Add your name to the petitions demanding that textured hairstyling become standard beauty school ed.
Date November 13,
There’s a maddening lack of salon pro’s trained to work with textured hair, which can result in shame, rejection and embarrassment for clients. Here are three Canadians leading change with petitions demanding that textured hairstyling becomes a standard part of Canadian beauty school education.
Nancy Falaise, Montreal
With a goal of 10,000 signatures, salon owner Nancy Falaise aims to present a completed curly hair program to the Ministry of Education and Higher Education of Quebec that would introduce all curl patterns (wavy, curly and coily) into beauty school curriculum, beginning with the fall 2021 semester. “I’d like them to either use my program or [have me] help them create one. A good hairdresser, even if they specialize in one thing, should know the basics of everything. Hair is hair,” she says.
Solange Ashoori, Toronto
Owner of Toronto’s Ziba Style Bar, an inclusive salon that caters to all hair types, Solange Ashoori’s petition is addressed to the Ontario Ministry of Training Colleges & Universities and calls for a major overhaul to all post-secondary hair programs in the province that tackles the insufficient education of curls, specially 3C to 4C curl patterns.
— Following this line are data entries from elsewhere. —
Simulation summary

monoclinic tantalum triselenide (TaSe3) [P21/m], 300 K by r2SCAN+rVV10 => median free path (heat carriers) 61 nm, median speed (heat carriers) 1.8 km/s, median lifetime (heat carriers) 33 ps
molybdenum (Mo), Mo 3d5/2 photoelectron line by HSE06 hybrid DFT => binding energy from the Fermi level 227.05 eV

DFT results

Formula & Space group & Method & Lattice constant a [Å] & Lattice constant c [Å] \\
\hline
HfS$_{2}$Se$_{2}$Ti & #164 & PBE+D3(BJ) & 3.540 & 11.59 \\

Computed values

According to r2SCAN+rVV10, In7Se2S7 in P-3m1 has a magnetic moment of 0.00 μB per atom.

Simulation summary

A divacancy (V2) in silicon (charge +1, spin 1/2, about C2h symmetry, nucleus: Si with 4 Si at 2.36 Å, 5.88 Å from the atom with the most spin, mean of 2 alike) was studied in DFT-HSE06 (remark: the ground state is unsure; not the lowest state that a search found; the isotropic part lacks core polarization), where its ²⁹Si principal hyperfine coupling constant (smallest in magnitude) equals -8.90 MHz, its intermediate-magnitude principal value of the ²⁹Si hyperfine tensor equals -9.70 MHz and its ²⁹Si A-tensor eigenvalue of greatest magnitude equals -12.1 MHz.
Within DFT-HSE06, a Cr dopant on a Si site in 4H-silicon carbide (4H polytype, charge +1, spin 1/2, on the hexagonal site of Si, about C1 symmetry, nucleus: Si with 4 C at 1.87 to 1.91 Å, 3.11 Å from the atom with the most spin) (remark: the isotropic part lacks core polarization) is found to have a ²⁹Si principal hyperfine coupling constant (smallest in magnitude) of -23.0 MHz, an intermediate-magnitude principal value of the ²⁹Si hyperfine tensor of -23.4 MHz and a ²⁹Si A-tensor eigenvalue of greatest magnitude of -29.8 MHz.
Computed values

The etch step (*O)3Si(CF3) + HF(g) → (*O)3SiF + CHF3(g) (HF replacing CF3) on low-cristobalite SiO2(101) carrying 4.9 single silanol (≡Si–OH) sites per nm² (1.63 nm² cell) was studied in transition-state theory on RPBE//r²SCAN+rVV10 (remark: r2SCAN+rVV10 missed its lab check on barriers), where its decadic logarithm of the barrier-crossing frequency per vacant site in s⁻¹ from the gas at 1 Torr and 25 °C equals -31.5, its decadic logarithm of the barrier-crossing frequency per vacant site in s⁻¹ from the gas at 1 Torr and 250 °C equals -16.8, its decadic logarithm of the barrier-crossing frequency per vacant site in s⁻¹ from the gas at 1 Torr and 600 °C equals -8.8, its base-10 logarithm of the first-order rate constant in s⁻¹ for reaction of the adsorbed reactant at 25 °C equals -27.2, its base-10 logarithm of the first-order rate constant in s⁻¹ for reaction of the adsorbed reactant at 250 °C equals -9.9 and its base-10 logarithm of the first-order rate constant in s⁻¹ for reaction of the adsorbed reactant at 600 °C equals -0.6.
Within transition-state theory on HSE06-D3(BJ)//r²SCAN+rVV10, the etch step Br2(g) → Br (held as an anion, near the surface but with no covalent bond to it) + Br (on its neighbour Si and the site's own Si), with the surface's Si-Si (the named bond) parted (the first reaction of Br2 near the Si-Si back bond of (*Si)2SiBr2; once the site has reacted with 1 Br2) on (2×1)-reconstructed Si(100) carrying one Br on every dimer atom (1.18 nm² cell) (remark: r2SCAN+rVV10 missed its lab check on barriers; another bond may react more easily; includes the strain of a crowded layer; one ligand starts as a bridge to another atom) is found to have a common logarithm of the reaction frequency per free site in s⁻¹ at 25 °C, gas supplied at 1 Torr of -19.7, a common logarithm of the reaction frequency per free site in s⁻¹ at 250 °C, gas supplied at 1 Torr of -10.4, a common logarithm of the reaction frequency per free site in s⁻¹ at 600 °C, gas supplied at 1 Torr of -5.3, a log10 of the first-order rate constant in s⁻¹ for reaction of the adsorbed reactant at 25 °C of -14.8, a log10 of the first-order rate constant in s⁻¹ for reaction of the adsorbed reactant at 250 °C of -3.3 and a log10 of the first-order rate constant in s⁻¹ for reaction of the adsorbed reactant at 600 °C of 2.9.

First-principles data

formula, symmetry, case, method, remark, result
Nb4Ta2C3N3, #164, -, r²SCAN, -, mean density of states in a window of roughly ±0.4 eV centred on E_F 0.302 states/eV per atom
CuBaSi, #198, -, GGA-PBEsol, -, mean density of states in a window of roughly ±0.4 eV centred on E_F 0.559 states/eV per atom
V2O3, R-3, "Ti substituting for V (site 2 of 3), 25% Ti", GGA-PBEsol, -, mean density of states in a window of roughly ±0.4 eV centred on E_F 0.730 states/eV per atom; electron spin polarization in an energy window around E_F 29.93 %; total spin moment per cell 2.468 μB; largest on-site spin moment 1.287 μB
AlInMg6, #123, "neutral vacancy on the magnesium sublattice (next to 4 Al and 8 Mg), 32-atom cell", LDA, -, mean density of states in a window of roughly ±0.4 eV centred on E_F 0.431 states/eV per atom
Sn4P5N3, #146, -, r²SCAN, -, mean density of states in a window of roughly ±0.4 eV centred on E_F 0.184 states/eV per atom
In5FeY, #47, "zirconium substitutional on yttrium, 1 in 4", r²SCAN, -, mean density of states in a window of roughly ±0.4 eV centred on E_F 0.385 states/eV per atom; total spin moment per cell 0.001 μB; largest on-site spin moment 2.580 μB
Sn6CuAu2Ni3, #164, "neutral vacancy on the nickel sublattice (next to 2 Au and 6 Sn), 36-atom cell", r2SCAN+rVV10, -, mean density of states in a window of roughly ±0.4 eV centred on E_F 0.406 states/eV per atom
RuLiO3, #167, "sodium substitutional on lithium, 1 in 8", HSEsol+SOC, "doubtful: a missing or small moment may come from starting with too little spin, or none", mean density of states in a window of roughly ±0.4 eV centred on E_F 0.301 states/eV per atom
Co9WNb2, #123, "molybdenum substitutional on niobium, 1 in 8", SG4, -, mean density of states in a window of roughly ±0.4 eV centred on E_F 0.948 states/eV per atom
Cu4MgCa2Si3, #115, -, HSEsol, -, mean density of states in a window of roughly ±0.4 eV centred on E_F 0.304 states/eV per atom
Nb2GaC MAX phase, P63/mmc, "Cl substituting for C, 1 in 8", HSE06, -, mean density of states in a window of roughly ±0.4 eV centred on E_F 0.359 states/eV per atom
WTa2S5Se, #8, "nitrogen substitutional on sulfur (site 3 of 3), 1 in 20", HSE06+D3(BJ), -, mean density of states in a window of roughly ±0.4 eV centred on E_F 0.286 states/eV per atom
InIr2Sc4, #166, -, HISS, -, mean density of states in a window of roughly ±0.4 eV centred on E_F 0.355 states/eV per atom
InRuLa3, #161, "lead substitutional on indium, 1 in 6", HSEsol, -, mean density of states in a window of roughly ±0.4 eV centred on E_F 0.515 states/eV per atom
antiperovskite Co3MgC, -, -, r2SCAN+rVV10, -, mean density of states in a window of roughly ±0.4 eV centred on E_F 0.642 states/eV per atom; electron spin polarization in an energy window around E_F -0.39 %; largest on-site spin moment 0.828 μB
Nb2Ta3Se4, #8, -, LDA, -, mean density of states in a window of roughly ±0.4 eV centred on E_F 0.544 states/eV per atom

HSE06 hybrid DFT gives WNi$_{7}$ in Fm$\bar{3}$m (+0.8% axial strain in the [111] direction) an electronic density of states near the Fermi level (within about 0.2 eV) of 0.301 states/eV per atom and a spin polarization near the Fermi level of -52.45 %. DFT-LDA gives Nb2Pd4InGa in Pmmm (+2.25% shear strain between [001] and [100]) an electronic density of states near the Fermi level (within about 0.2 eV) of 0.658 states/eV per atom.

Calculated properties

Calculations on Sn3GeO8 (I-42m) (-2.4% biaxial strain in the (001) plane) with rigid-ion Morse (force field) yield a volume of 11 Å³ per atom.

With rev-vdW-DF2, we obtain for Mo6SbS8 (R-3) a density of states within about 0.4 eV of the Fermi level of 0.398 states/eV per atom.

Calculations on MgCu2-type ZrV2 (+1.2% isotropic strain within the (001) plane) with r²SCAN yield a density of states within about 0.2 eV of the Fermi level of 2.075 states/eV per atom, an energy relative to the unstrained cell of 0.576 meV/atom and a mean in-plane stress, positive in tension of 0.323 GPa.

Calculations on WSeTe (P-6m2) with r²SCAN yield a calculated smallest direct gap of 0.757 eV.

With r²SCAN, we obtain for BaSrZr2O6 (Amm2) ((001) plane strained biaxially by +4.5%, remaining dimensions unchanged) a calculated smallest direct gap of 3.789 eV.

Calculations on InGa3Se3S (P3m1) (+1.6% biaxial strain in the (0001) plane, other dimensions held) with PBE+D3(BJ) yield a calculated smallest direct gap of 0.499 eV.

Calculations on Ga2AlP3 (Imm2) ([001], [100] shear strain component = +2.25%) with GGA-PBE yield a static dielectric constant of 12.

When TlInS2 (P63/mmc) is measured, the volume is 23.43 Å³/atom (diffraction). With GGA-PBEsol, we obtain for thallium indium sulfide-III a volume of 23 Å³ per atom.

First-principles data

With PET-OMat-S (machine-learned potential), we obtain for the WVO$_4$ (100) surface [Cmmm] (10.0 Å film) a surface energy of 1.82 J/m2.

Calculations on a neutral Si vacancy defect ($\mathrm{Vac_{Si}}$) (site 3 of 5) in SnSi$_5$C$_6$ [P3m1] (36-atom cell) with PBEsol (remark: doubtful: the moment doesn't fit the electron count, so bands are partly filled on this k-mesh) yield a net spin moment of the cell of 1.201 μB and a largest spin moment on one atom of 0.244 μB.

Calculations on the (11-20) surface of MgZn2S2Se [P3m1] (5.9 Å film) with HSE06@PBE yield a calculated smallest direct gap of 3.490 eV.

With LDA, we obtain for the (001) surface of CdSb [Pbca] (8.5 Å film) an ionization energy of 4.75 eV.

With LDA, we obtain for the FeB-type titanium monoboride (001) surface (4.5 Å film) a mean distance to the nearest neighbour of 1.943 Å, a distance between the film's outermost nuclei of 3.278 Å and a shortest distance between two atoms of 1.733 Å.

Calculations on the (010) surface of In3P2Sb [Imm2] (12.9 Å film) with PBEsol yield a surface energy of 0.67 J/m2.

With PBEsol, we obtain for Zr replacing vanadium ($\mathrm{Zr_{V}}$) in AuAlV$_2$O$_7$ [C2] (1 in 6) a net spin moment of the cell of 1 μB and a largest spin moment on one atom of 0.345 μB.

With PET-MAD-S 1.6 (machine-learned potential), we obtain for ordered Ga$_{0.8}$Al$_{0.2}$Sb [R3m] an elastic constant C44 of 24.28 GPa.

Calculations on the (10-10) surface of 2H-SiC [P63mc] (8.0 Å film, hydrogen-capped) with PBE0@PBE yield a calculated smallest direct gap of 4.908 eV. When bulk SiC (cubic, F-43m) is measured, the smallest direct gap is 6.0 eV (300 K).

With PBE, we obtain for a neutral Nb vacancy defect ($\mathrm{Vac_{Nb}}$) (site 1 of 2) in LaYNb$_2$O$_8$ [C2] (24-atom cell) a net spin moment of the cell of 1 μB and a largest spin moment on one atom of 0.393 μB.

Calculations on a neutral O interstitial ($\mathrm{O_{i}}$) in CuIn$_2$O$_4$ [Fd-3m] (28-atom cell) with r2SCAN (remark: doubtful) yield a density of states within about 0.4 eV of the Fermi level of 0.209 states/eV per atom, a spin polarisation near the Fermi level of -69.86 %, a net spin moment of the cell of 1.994 μB and a largest spin moment on one atom of 0.668 μB.

Calculations on Li$_3$InGa [R3m] with PBE yield an elastic constant C33 of 83.12 GPa and an elastic constant C44 of 22.10 GPa.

Calculated properties

## ZrHfS$_2$Se$_2$, P incorporated on the Se sublattice (PSe) (site 1 of 4) in a sheet, on 1 of 12 sublattice sites
DFT (PBEsol) results
remark: doubtful
workfunction: 5.98 eV

## CuPt$_2$Co$_2$ (110) (Imm2), 8.5 Å thin film
SOGGA results
workfunction: 5.25 eV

For Ashoori, the public response to her petition asking for 10,000 signatures has been fascinating. “We weren’t even expecting the petition to get as big as it did. That reiterates that the need for this change is imperative,” she comments. “I hope that the ministry will accept our help and listen to the demands of thousands of stylists and people who are hopeful that this change will be implemented.”
Chloe Streit, Calgary
Grade 11 student Chloe Streit is demanding that secondary school cosmetology courses in Alberta include modules on Black hair through her petition pushing for 15,000 signatures. The young stylist-in-training was inspired to spark change after her employer, modeling agency Mode Models, released a new booking policy in the wake of the Black Lives Matter protests that now charges clients if a Black model shows up on set to hairstylists ill-equipped to style their natural hair. “As a white woman in society, I started thinking about the ways my race gave me an unfair advantage in life,” says Streit. “I immediately thought of my cosmetology class and the ways in which our curriculum is so skewed to only catering to [Caucasian hair]. There’s very little representation of BIPOC cultures or trends, which I thought was utterly ridiculous and upsetting.”